Baseball is predicated on the idea that you can do everything right and fail anyway.
It’s the only sport that could produce Harvey Haddix, a solid pitcher who on May 26, 1959, touched otherworldly perfection. On a rainy day, Haddix pitched a no-hitter for 12 innings straight. Nobody remembers them. They remember the 13th, when an infielding error broke up the perfect game, intentionally walked Henry Aaron, and then Haddix gave up a home run that eventually was ruled as a double. After 12.2 innings of perfection, he lost 1-0. The papers called him Hard Luck Harvey.
I thought about Hard Luck Harvey a lot during my hands-off demo of MLB: The Show 20. They were keen to show me a new hitting feature called Perfect-Perfect, where dots appear in the batter’s box. Aligning them perfectly with the pitch will trigger the best possible swing, complete with the best possibility on that now all-important hitting metric, exit velocity.
The Perfect-Perfect icons show a player’s chances along three lines—home run, line drive, and grounder. A little like an intricate combo in a fighting game, getting a Perfect-Perfect delivers a hugely satisfying, unique crack of the bat that will wake up anyone dozing off in the stands after a beer and a hot dog.

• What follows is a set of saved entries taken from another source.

* Cr3Co3B4 [Amm2]: r2SCAN second-order elastic constant C11 256 GPa, second-order elastic constant C12 133 GPa, second-order elastic constant C13 200 GPa, second-order elastic constant C22 438 GPa, second-order elastic constant C23 124 GPa, second-order elastic constant C33 467 GPa
* Fe9ZnGe2 [I4/mmm]: r2SCAN energy width ΔE of the hyperbolic window 0.00 eV, mean imaginary dielectric constant ε₂ due to interband transitions at wavelengths of 800 to 2500 nm 31
* Cs3PaSn2S6 [C2/m]: r2SCAN+rVV10 mean atomic volume 30.1 A^3/atom
* Ce3Ag4Ge4 [Immm]: r2SCAN 4s orbital population per Ge atom (occupied states) 1.4, centre of gravity of the occupied Ge 4s states with respect to the Fermi energy -8.49 eV, 4p orbital population per Ge atom (occupied states) 3.1, centre of gravity of the occupied Ge 4p states with respect to the Fermi energy -2.36 eV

Formula, Symmetry, Case, measured, Method, Remark, Result
trigonal MoZr2TiN4, P3m1, -, -, PET-OMat-S (machine-learned potential), without LO-TO splitting, ω_max(Γ) 542 cm-1
tetragonal InSc2Al, P4/mmm, -, -, r²SCAN, "doubtful: differences from other cells or methods may come from unequal k-meshes, smearings or other settings", lowest Γ-point phonon frequency excluding acoustic modes (imaginary reported as negative) 130.0 cm-1
orthorhombic indium(II) sulfide (InS), Pnnm, -, electron mobility 50 cm²/(V s) (orthorhombic), PBEsol on HSE06 bands + SOC, -, "one-third of the trace of the electron mobility tensor at 300 K 97.11 cm2/V·s; mean mobility of electrons parallel to the strained plane at T = 300 K 119.7 cm2/V·s; μn (300 K, normal to strain plane) 51.95 cm2/V·s; p-type carrier mobility at 300 K (orientational average) 64.85 cm2/V·s; mean in-plane hole mobility at 300 K (plane of strain) 52.34 cm2/V·s; μh,⊥ (⊥ to strained plane, T = 300 K) 89.88 cm2/V·s"
monoclinic AuRbCsF6, Cm, (010) plane strained biaxially by +3%, -, PET-MAD-S 1.6 (machine-learned potential), -, lowest Γ-point phonon frequency excluding acoustic modes (imaginary reported as negative) 56.01 cm-1
tetragonal InCd2AgO4, I-42m, -, -, r²SCAN, without LO-TO splitting, ω_max(Γ) 570 cm-1
monoclinic Hg3MgTeSe3, Cm, -, -, PET-OMat-S (machine-learned potential), -, E_form -0.4 eV atom⁻¹
tetragonal silver metaborate (AgBO2), I-42d, -, -, PBEsol, -, K0 210 GPa
tetragonal CuAuPd4, P4/mmm, -, -, EAM (force field), -, C44 65.58 GPa; polycrystalline Poisson's ratio ν (Hill average) 0.387; longitudinal acoustic velocity (polycrystalline average) 4.212 km s⁻¹; isotropic aggregate VS 1.806 km s⁻¹; θD from the mean sound velocity 248.1 K
tetragonal digallium pentatelluride (Ga2Te5), I4/m, +1.2% uniaxial strain parallel to [001], "Ga2Te5 (I4/m): smallest direct gap 1.36 eV (film, optical absorption corrected for scattering)", HSE06, -, calculated band gap Eg 1.6 eV
Ga3In2As4Sb, Imm2, -, -, HSE06, -, E_form -0.3 eV atom⁻¹
triclinic InLi2RbBr5Cl, P1, at 2 GPa, -, WC, -, calculated band gap Eg 2.9 eV
Ti6TaMoGe4, C2/m, -, -, LDA, doubtful: it includes the strain energy of another functional's geometry, E_form -0.5 eV atom⁻¹
hexagonal niobium(IV) selenide (NbSe2), P63/mmc, -, -, GFN1-xTB (tight binding), -, lowest Γ-point phonon frequency excluding acoustic modes (imaginary reported as negative) 26.01 cm-1
CrB-type manganese monoboride, -, -, -, r²SCAN, -, lowest Γ-point phonon frequency excluding acoustic modes (imaginary reported as negative) 233.7 cm-1
orthorhombic SnPb4S3Se2, Imm2, (100) plane strained biaxially by -3%, -, HSE06, -, energy difference ΔE with respect to the unstrained lattice 17.30 meV atom⁻¹; average in-plane stress (σxx + σyy)/2 (tensile > 0) -3.735 GPa
Bi4SeTe5, R-3m, -0.8% uniaxial strain along [1-100], -, rVV10, -, energy difference ΔE with respect to the unstrained lattice 0.333 meV atom⁻¹; uniaxial stress (tension positive) -0.379 GPa
rhombohedral RhTi4, R-3m, -, -, HSE06, doubtful: it includes the strain energy of another functional's geometry, E_form -0.4 eV atom⁻¹
rhombohedral gallium monosulfide (GaS), R3m, -, "GaS (3-layer polytype, R3m): band gap 2.53 eV (nanostructure, optical)", revPBE0, -, calculated band gap Eg 3.0 eV
tetragonal Al3Rh2Ti, P4/mmm, -, -, PBEsol, without LO-TO splitting, ω_max(Γ) 396 cm-1
MoAl, Cmmm, on the lattice of NbAl, -, HSE06, -, calculated band gap Eg 0.0 eV
orthorhombic AlPtMoTi, Pmmm, -, -, EAM (force field), doubtful: it relaxed to a cell whose proportions differ from the given one's by over 8%, mean atomic volume 16 Å³ per atom
monoclinic ZnMg3SeTe3, Pm, -, -, PBEsol, -, mean atomic volume 30 Å³ per atom
orthorhombic scandium orthoaluminate (ScAlO3), Pmc21, -, -, PBEsol, without LO-TO splitting, ω_max(Γ) 871 cm-1
tetragonal Sr4Sb2O, I4mm, -, -, TM, doubtful, calculated Eg (direct) 1.113 eV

First-principles data

With r2SCAN, we obtain for H_O in a-InGaZnO$_4$ (cooling rate 3 K/ps) (Ga–H–In bridge in charge state +1, Ga–H 1.65 Å, H–In 2.02 Å, min. H···O separation 2.58 Å) (remark: a learned potential made the glass; this method's wavenumbers just missed their lab check) a highest hydrogen mode frequency, harmonic of 1568 cm⁻¹ and a q$_{Bader}$(H) of -0.46 e.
Calculated properties

Calculations on H$_{2}$/Ru(0001) with 1.9 preadsorbed C6H5C2H5 per nm² (1.59 nm² cell, PhEt: ethylbenzene) with rev-vdW-DF2 (remark: an adsorbed state may be short-lived) yield a smallest bond length between H of the adsorbate and Ru of the surface of 1.71 Å and a length of the H–H bond in the adsorbed state of 0.93 Å.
Computed values

formula  method  remark  result
Cu/1H-MoSe2 free-standing monolayer with a four-Se vacancy cluster made of two adjacent empty columns (one Cu atom)  RPBE on r2SCAN+rVV10 geometries  not checked against measurements; leaving the opening costs more  Eb for penetration through the sheet, from the landing site 1.33 eV
V adatom on free-standing monovacancy graphene (one C atom missing)  HSE06+rVV10 on r2SCAN+rVV10 geometries  not checked against measurements; leaving the opening costs more  Eb for penetration through the sheet, from the landing site 3.28 eV
individual Ga atom on a free-standing 1H-WSe2 membrane with a single-atom W vacancy  r2SCAN+rVV10  not checked against measurements; the atom falls into the opening, which then holds it; a hop in from further out wasn't calculated; leaving the opening costs more  top-to-bottom penetration barrier (Eb) from the as-landed adsorbed state 0.00 eV; Eb(bottom→top) through the sheet, referenced to the landing site 0.00 eV
single tantalum adatom on an unsupported perfect monolayer of h-BN  HSE06+rVV10 on r2SCAN+rVV10 geometries  not checked against measurements; assumes that the spin changes freely  Eb for penetration through the sheet, from the landing site 4.09 eV
one Y atom on free-standing pristine monolayer 1T-PtSe2  HSE06+rVV10 on r2SCAN+rVV10 geometries  not checked against measurements; may not be converged; a trap on the path costs more to leave  Eb for penetration through the sheet, from the landing site 1.06 eV
Ru adatom on free-standing monovacancy graphene (one C atom missing)  HSE06+rVV10 on r2SCAN+rVV10 geometries  not checked against measurements; leaving the opening costs more  Eb for penetration through the sheet, from the landing site 4.21 eV
single iron adatom on a suspended pristine graphene membrane  RPBE on r2SCAN+rVV10 geometries  not checked against measurements; assumes that the spin changes freely  Eb for penetration through the sheet, from the landing site 6.44 eV
single Cr atom on freestanding 1H-WSe2 monolayer with an Se divacancy formed by removing the top and bottom Se atoms of one column  rev-vdW-DF2 on r2SCAN+rVV10 geometries  not checked against measurements; the top is a crossing of two electronic states; assumes that the spin changes freely  Eb for penetration through the sheet, from the landing site 1.62 eV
Formula & Space group & System & Functional & Remark & Density of states within about 0.2 eV of the Fermi level [states/eV per atom] \\
\hline
(110)-oriented tetragonal La₃ZnIn₂ surface & P4/mmm, #123 & thickness t = 5.3 Å & BLYP & doubtful & 1.077 \\
Ti2Rh & Cmcm & (001) surface, 8.7 Å film & r2SCAN+D3(BJ)-ATM & - & 1.051 \\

Calculated properties

Compound & Symmetry & Case & Functional & Remark & Result & expt. \\
\hline
orthorhombic EuCdGeS4 & Ama2 & - & r2SCAN+rVV10 & - & mean atomic volume 23.5 Å^3/atom & - \\
monoclinic ZnWO4 & P2/c & - & BLYP & without LO-TO splitting & top zone-centre optical mode 844 cm^-1 & highest zone-centre phonon = 906.9 cm⁻¹ (wolframite, 298 K, highest Raman-active mode, Ag; infrared modes not listed, Raman spectroscopy) \\
rock-salt CaSe & Fm-3m & on the r2SCAN+rVV10 structure & QSGW & - & theoretical Eg 4.53 eV & band gap = 3.85 eV (NaCl type, single crystal, 2 K, indirect, X conduction band to Gamma valence band) \\
delta-MoN & P63mc & - & HSEsol & - & total magnetic moment per atom 0.00 Bohr magnetons per atom & - \\
monoclinic Tl2SnS3 & C2/m & - & SCAN & - & formation energy per atom -0.46 eV/atom & - \\
alpha-Fe2O3 & - & - & revTPSS & - & Fe spin moment 3.46 μB & ordered moment = 5 μB (α, corundum, for Fe, approximate, neutron diffraction) \\
KInSe2 & C2/c & on the r2SCAN+rVV10 structure & an optimally tuned hybrid with spin-orbit coupling & - & theoretical min. direct gap 3.18 eV & KInSe2 (C2/c): optical gap = 2.71 eV (at an unstated temperature, from a Tauc plot of absorption, on a film) \\
L21 Ni2HfSn & - & - & r2SCAN+D3 & - & a-axis length 6.197 angstrom & a = 6.24 Å (diffraction) \\
alpha-CdSO4 & - & - & AM05 & - & mean atomic volume 12.6 Å^3/atom & volume = 12.12 Å³/atom (diffraction) \\
Li2ZnSnSe4 & Pc & - & LAK & - & a-axis length 6.838 angstrom; lattice parameter b 7.172 angstrom; c 10.872 angstrom; unit-cell angle β 128.89 degrees & a = 6.685, b = 7.03 Å (single crystal, 296 K, single-crystal X-ray diffraction, on the paper's own axes) \\
cubic SrTiO3 & Pm-3m & - & LAK & without LO-TO splitting & top zone-centre optical mode 532 cm^-1 & highest zone-centre phonon = 546.1 cm⁻¹ (cubic perovskite, single crystal, 300 K, FTIR reflectivity) \\
triclinic K2Mo2O7 & P-1 & - & RPBE & it relaxed far from the starting structure & total (electronic + ionic) dielectric constant 11.0 & static permittivity = 9.8 (ceramic, microwave, cold sintered, 94.1% dense) \\
Co3O4 & Fd-3m & - & optB88-vdW & - & a-axis length 8.087 angstrom & a = 8.084 Å (cubic) \\
Re2Al & I4/mmm & - & DFT (PBE) & - & a-axis length 2.999 angstrom; c 9.646 angstrom & a = 2.98, c = 9.58 Å (powder) \\
Ba2YInSe5 & Cmc21 & on the r2SCAN+rVV10 structure & PBE0 & - & theoretical min. direct gap 2.69 eV & band gap = 2.31 eV (powder, diffuse reflectance) \\
monoclinic HfB2O5 & P21/c & - & rev-vdW-DF2 & - & theoretical Eg 4.38 eV & - \\
LaB6 & Pm-3m & - & DFT (LDA) & - & formation energy per atom -0.57 eV/atom & formation enthalpy = -400 kJ/mol (cubic hexaboride) \\
rock-salt EuTe & Fm-3m & - & BEEF-vdW & - & longitudinal sound speed cl 3.03 km/s; shear-wave speed 1.86 km/s; θD 180 K & Debye temperature = 140 K (calorimetric, specific heat) \\
MgB4 & Pnma & - & PET-OMATPES (a learned potential that was trained on r2SCAN), at its own relaxed structure and not DFT's & - & mean atomic volume 8.9 Å^3/atom & volume = 9.04 Å³/atom (diffraction) \\
CsCl-type CsI & Pm-3m & on the r2SCAN+rVV10 structure & DFT (PBEsol) & on the structure from r²SCAN+rVV10, of the electrons alone, at long wavelengths & refractive index 1.86; double refraction 0.000 & refractive index = 1.79 (emission peak 550 nm) \\
bismuthinite (Bi2S3) & Pnma & - & optB86b-vdW & - & C33 68.8 GPa; C44 32.9 GPa; C66 9.6 GPa & - \\
Ti2GeC MAX phase & - & - & optB86b-vdW & - & C33 301 GPa; C44 124 GPa; C66 107 GPa & - \\
RhAs3 & Im-3 & - & PBE0 & - & K0 136 GPa & bulk modulus = 130 GPa (skutterudite) \\
zinc-blende ZnSe & F-43m & - & vdW-DF2 & - & K0 46 GPa & bulk modulus = 64.7 GPa (zincblende, low-temperature limit) \\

There was just one problem: actually pulling it off. Although the SIE team assured me that they’d done it loads of times before, they consistently came up short. When we finally got one, the crack was noticeable, but he was out. The pair of representatives then brought up a scenario they had seen earlier: Mike Trout, baseball’s best hitter, had gotten a Perfect-Perfect only to line out in the infield.
While chasing Perfect-Perfects might be fun for competitive players and could make for great YouTube compilations, the defensive changes in The Show 20 will likely matter more to most players. Most intriguing to me were the Extreme Catch Indicator and Throw Meter, two new additions that meaningfully simulate an outfielder’s decisions.

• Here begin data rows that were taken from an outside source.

Computed values

1. Sr2Pb2YCu3O8 in Pmna: DFT (r2SCAN) calculated band gap 0.49 eV
2. TlSrFe2Br8 in P1: r2SCAN+U+rVV10 calculated band gap 0.94 eV
3. Ca2Cu4Si3P in P4mm: DFT (r2SCAN) calculated band gap 0.00 eV
4. CsSmTiS4 in P2_1/m: hybrid DFT (HSE06) (remark: 4f levels left out) calculated band gap 3.10 eV
5. Rb2Hg2PdBr4Cl4 in C2/m: r2SCAN+rVV10 calculated band gap 1.84 eV
6. K2Pd(OH)6 in R-3: hybrid DFT (HSE06) calculated band gap 3.79 eV
7. LiRh3 in Imm2: DFT (r2SCAN) calculated band gap 0.00 eV
8. Cr4(P4O13)(PO4)(P2O7) in P-1: hybrid DFT (HSE06) calculated band gap 0.00 eV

Calculations on monoclinic sodium iridium palladium boride Na4Ir5Pd3B8 (space group #3) with r2SCAN meta-GGA yield a mean atomic volume of 14.4 Å³ per atom. With r2SCAN+rVV10, we obtain for Cs5Rb3Eu4Cl16 (space group Pmc21) a mean atomic volume of 36.9 Å³ per atom.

Calculated properties

PBEsol predicts that full-Heusler Co₂FeIn has a net magnetic moment μ of 1.3 μB/atom.
HSE06 predicts that MnFe4Al3 [P4/mmm] (+2% uniaxial strain along [001]) (remark: doubtful: the cell isn't fully relaxed) has a net magnetic moment μ of 1.9 μB/atom.
HSE06 gives Nd₂ScNO₃ [I4mm] a net magnetic moment μ of 0.9 μB/atom.
PBEsol gives UCoGa [P6̄2m] (under biaxial strain of +0.8% in the (0001) plane) a net magnetic moment μ of 0.4 μB/atom. Measurements on unstrained UCoGa (P-62m) find a saturation moment per atom of 0.2167 μB (spontaneous magnetization).
EV93 predicts that W₃Co₃Pt₂ [Pmm2] has a net magnetic moment μ of 0.6 μB/atom.
PBEsol+U predicts that MgMnW₂O₈ [P2] (spin-parallel state) (remark: doubtful: the cell isn't fully relaxed) has a net magnetic moment μ of 0.4 μB/atom.
r²SCAN predicts that Zr2VN3 [Immm] (+0.5% uniaxial strain along [100]) has a net magnetic moment μ of 0.3 μB/atom.
r²SCAN predicts that MgHf₂Ni₉ [P4/mmm] (under biaxial strain of +1.6% in the (001) plane) has a net magnetic moment μ of 0.1 μB/atom.
LDA (VWN) predicts that CrNb₂CN₂ [P3̄m1] has a net magnetic moment μ of 0.4 μB/atom.
PBEsol+SOC gives Co₂PtNi₃ [P3m1] (under biaxial strain of -1.2% in the (0001) plane) a net magnetic moment μ of 0.9 μB/atom.
r²SCAN gives Sc4RuCo [P4/mmm] (+1.5% biaxial strain in the (001) plane) a net magnetic moment μ of 0.2 μB/atom.
HISS predicts that MnCo₂Ge [Fm3̄m] has a net magnetic moment μ of 2.0 μB/atom. Experimentally, it has a saturation moment per atom of 1.278 μB (saturation magnetisation).
HSE12s predicts that Cs₂MnCl₅Br [I4mm] (spiral magnetic structure, 120° turn angle) has a net magnetic moment μ of 0.0 μB/atom.
r²SCAN predicts that CoNiCu₃ [Cm] has a net magnetic moment μ of 0.5 μB/atom.
r2SCAN+rVV10 gives YCo₅ [P6/mmm] (remark: doubtful: the cells may be in different spin or electronic states, so their differences needn't come from the stated change) a net magnetic moment μ of 1.3 μB/atom. When YCo5 (P6/mmm) is measured, the saturation moment per atom is 1.402 μB (CaCu5 type hexagonal, single crystal, 4 K, SQUID magnetometry).
r2SCAN+rVV10 predicts that Pd₃Ni₃Cd₂ [Pmmm] has a net magnetic moment μ of 0.3 μB/atom.
mTASK predicts that Cu₃Fe₂Co [Pm] (under an applied pressure of 6 GPa) has a net magnetic moment μ of 1.3 μB/atom.
r²SCAN predicts that MnV₂S₂Se₂ [C2/m] (UUD spin structure) has a net magnetic moment μ of 0.4 μB/atom.
LDA predicts that TiIn₂AlO₆ [R3] ((0001)-plane biaxial strain: +2%, cell clamped out of plane) has a net magnetic moment μ of 0.1 μB/atom.
HSE06 predicts that FeBi2PbO6 [R3] has a net magnetic moment μ of 0.2 μB/atom.
HSE06 gives CrPt₅ [Pm] (remark: doubtful: this method may have relaxed the cell to another structure than the given one) a net magnetic moment μ of 0.0 μB/atom.
PBEsol predicts that CeSF [P4/nmm] ((001)-plane biaxial strain: +1.5%, cell clamped out of plane) has a net magnetic moment μ of 0.3 μB/atom.
HSE06+D3(BJ) gives orthorhombic CuGeO₃ [Pmma] (applied [001]–[100] shear of +1.5%) a net magnetic moment μ of 0.2 μB/atom.
PBEsol predicts that Ba2YFe3O8 [P4/mmm] (-2.25% biaxial strain in the (100) plane, other dimensions held) has a net magnetic moment μ of 0.7 μB/atom.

First-principles data

Within r2SCAN+D3(BJ), ZrMo3S5Te3 in P3m1, No. 156 is found to have a lattice constant a of 3.347 Å and a lattice constant c of 26.19 Å. Neutral Va_F (next to 2 V) in rubidium vanadium fluoride Rb2VF4 in I4/mmm, No. 139 (28-atom simulation cell, with respect to the elemental phases) was studied in r²SCAN, where its formation energy equals 6.61 eV. Within r²SCAN, the Pd-Ga-Al compound Pd2Ga2Al in P-3m1, No. 164 is found to have a lattice constant a of 4.233 Å, a lattice constant c of 5.161 Å, a density of 7.864 g/cm³, a mean distance to the nearest neighbour of 2.534 Å and a shortest distance between two atoms of 2.526 Å. GdPS in Pnma, No. 62 was studied in Hartree-Fock, where its theoretical widest gap near the Fermi level equals 5.391 eV and its theoretical gap between filled and empty levels equals 5.391 eV. The (10-10) surface plane of zirconium nickel gallium antimonide Zr2Ni4GaSb in P-3m1, No. 164 (10.7 Å thick film) was studied in GGA-PBEsol, where its density of states within about 0.2 eV of the Fermi level equals 0.727 states/eV per atom. Within LDA (VWN), the Zr-Zn-Ga compound ZrZnGa2 in P4/mmm, No. 123 is found to have a density of states within about 0.4 eV of the Fermi level of 0.287 states/eV per atom. Within PET-OMat-S (machine-learned potential), Ag2SiTe3 in Imm2, No. 44 is found to have a shear modulus (Hill average) of 12.72 GPa, a Young's modulus (Hill average) of 34.42 GPa, a Poisson's ratio (Hill average) of 0.353, a longitudinal speed of sound in a polycrystal of 3.182 km/s, a transverse speed of sound in a polycrystal of 1.516 km/s and an elastic Debye temperature of 161.0 K. Within r²SCAN, Ba_Sr in SrNi2Si2N in I4/mmm, No. 139 (1 of 5 replaced) is found to have a substitution energy of 0.54 eV. Within optB86b-vdW, FeB-type TiSi is found to have a density of states within about 0.4 eV of the Fermi level of 0.418 states/eV per atom. Within OFR2, neutral Ni_Zn in Zr3Ir2NiZn2Ga in Cm, No. 8 (27-atom simulation cell, with respect to the elemental phases) (remark: doubtful: it includes the strain energy of another functional's geometry) is found to have a formation energy of 0.63 eV. Neutral Vac_Cu in copper iron sulfide CuFe2S3 in Pnma, No. 62 (24-atom simulation cell, with respect to the elemental phases) was studied in BEEF-vdW (remark: doubtful: it includes the strain energy of another functional's geometry), where its formation energy equals 0.27 eV. the Ca-Cd-Zn compound CaCdZn2 in P2_1/m, No. 11 was studied in r²SCAN, where its density of states within about 0.4 eV of the Fermi level equals 0.497 states/eV per atom. Within AM05, neutral Vac_Pb (5-fold site) in lead zirconium titanium oxide Pb2ZrTiO6 in Cm, No. 8 (40-site supercell) is found to have a theoretical widest gap near the Fermi level of 1.903 eV and a theoretical gap between filled and empty levels of 0.873 eV. The (001) surface plane of Ti-W compound Ti3W in Cmcm, No. 63 (8.8 Å thick film) was studied in HSE12s (remark: doubtful: it includes the strain energy of another functional's geometry), where its surface energy equals 2.13 J/m². Within r2SCAN+D3(BJ), the tantalum niobium tungsten sulfide TaNb2WS8 in Imm2, No. 44 is found to have a lattice constant a of 3.291 Å, a lattice constant b of 24.48 Å and a lattice constant c of 5.701 Å. The (100) surface plane of MgZn2S2Te in Imm2, No. 44 (10.0 Å thick film) was studied in PBEsol+D3(BJ), where its ionization potential equals 5.24 eV.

Like a Perfect-Perfect, an Extreme Catch Indicator might only come up a few times a game. But on a sharp line drive to the outfield, the fielder is suddenly presented with a decision: let the ball land, allowing the hit and a safe throw, or to go for glory and the out with a diving catch. The outcome will depend on your player’s defensive abilities as well as variables like the current score, inning, and the speed of the players rounding the basepath. Just like in a real game, you have to decide quickly.

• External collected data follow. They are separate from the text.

DFT results

crystal & symmetry & system & functional & remark & net magnetic moment μ [μB per atom] & experiment \\
\hline
FePt2Ni & Pmmm & -1.2% uniaxial strain along [001] & PBEsol & - & 1.01 & - \\
Cd3FeC4O12 & P-1 & - & PBE+U & - & 0.20 & - \\
CrBi$_2$S$_2$Te$_2$ & - & 2D sheet, biaxial in-plane strain ε = +4.5% & PBE & - & 0.57 & - \\
TaMnH & Amm2 & - & PBEsol & - & 0.45 & - \\
Fe$_3$Co$_8$Pd & P2/m & ε$_{biax}$ = +2% in the (010) plane & PBEsol & - & 1.74 & - \\
CrTaO2S2 & Cmmm & on the lattice of CrVO2S2 & PBE & - & 0.46 & - \\
TiMoN$_2$ & P3m1 & - & r²SCAN & - & 0.07 & - \\
W$_2$TiVO$_8$ & Immm & ε$_{biax}$ = -2.4% in the (001) plane & HSE06 & not the ground state & 0.25 & - \\
Mn$_6$FeO$_8$ & C2/m & - & PBE+U & - & 1.34 & - \\
TaVO4 & P2/m & - & PBEsol+U & not the ground state & 0.00 & - \\
FeTa2O6 & P42/mnm & - & PBE+U & - & 0.44 & - \\
CaV2P2O10 & Fdd2 & - & PBE+U & - & 0.13 & - \\
Rb$_3$VO$_3$F$_2$ & Fmm2 & - & PBE+U & - & 0.00 & - \\
L10 FeNi & P4/mmm & at 10 GPa & WC & - & 1.57 & Fe0.5Ni0.5 (alloy, Fm-3m) at ambient pressure: saturation moment per atom 1.65 μB (magnetisation) \\
CoAg & P-6m2 & ε_[11-20] = -1%, uniaxial & WC & - & 0.88 & - \\
Sb$_2$RuCoO$_6$ & P4mm & - & LDA+U & - & 0.34 & - \\
Cu$_6$Ti$_2$CrF$_{18}$ & P-3m1 & - & PBE+U & - & 0.15 & - \\
RbFe$_2$S$_3$ & Cmcm & +1.6% strain along [100], no Poisson relaxation & r²SCAN & - & 0.83 & - \\
Na4Ag2Co3O6 & C2/c & - & PBE+U & - & 0.20 & - \\
Ba$_2$FeWO$_6$ & I4/mmm & - & r²SCAN & - & 0.00 & - \\
MgCoO$_2$ & R-3m & - & LDA & - & 0.75 & - \\
Cs$_2$RbFeF$_6$ & Fm-3m & - & PBE+U & - & 0.50 & - \\
L12 Fe3Pd & Pm-3m & - & PBEsol & - & 2.09 & - \\
NiPS$_3$ & C2/m & - & LDA & - & 0.00 & - \\
Co$_3$Pd & P-3m1 & - & LDA & - & 1.31 & - \\
VSnSSe$_3$ & P3m1 & - & TPSS & - & 0.18 & - \\
RuCo3Ag2 & Pmmm & on the lattice of RuCo3Ni2 & LDA & - & 0.77 & - \\
Sr$_2$Zn$_2$MnF$_{12}$ & P-1 & - & PBE+U & - & 0.18 & - \\
RuNbO$_4$ & Cmmm & +2.4% (100) biaxial strain, out-of-plane dimension fixed & PBE & - & 0.18 & - \\
CsCl-type TmCd & Pm-3m & - & PBEsol & - & 0.64 & - \\
Fe$_4$Co$_3$Pt & P4/mmm & - & LAK & - & 2.23 & - \\
Ba$_5$Ni$_2$V$_3$O$_{14}$ & P-3m1 & - & PBE+U & - & 0.21 & - \\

The Throw Meter should feel familiar to previous Show players, and it finally adds a degree of difficulty to fielding that has been there for pitching and hitting all along. Hitting a Throw Meter in the green means that, on a throw from the outfield to home plate, the ball will hit the catcher square in the chest, just like your Little League coach taught you.
Having success pay off in subtle physical moves is a welcome addition in The Show, and it shows up elsewhere too. First step animations, showing outfielders making their initial move to get under a ball heading their way, have been individualized so that defensive superstars like Cody Bellinger or Jackie Bradley, Jr. get their due.
Nothing’s been completely overhauled in The Show 20. There have been countless refinements, from more complex relationships with teammates in career mode, to a refined selection of moments in the “just the good stuff” mode, March to October.
I didn’t get much from the biggest change, Perfect-Perfects, but from what I’ve seen, all the little improvements add up. The defense is more realistic and more of a challenge. The refinements make themselves felt slowly, over the course of a game or a season—just like baseball itself.
MLB The Show 20 comes to PS4 March 17.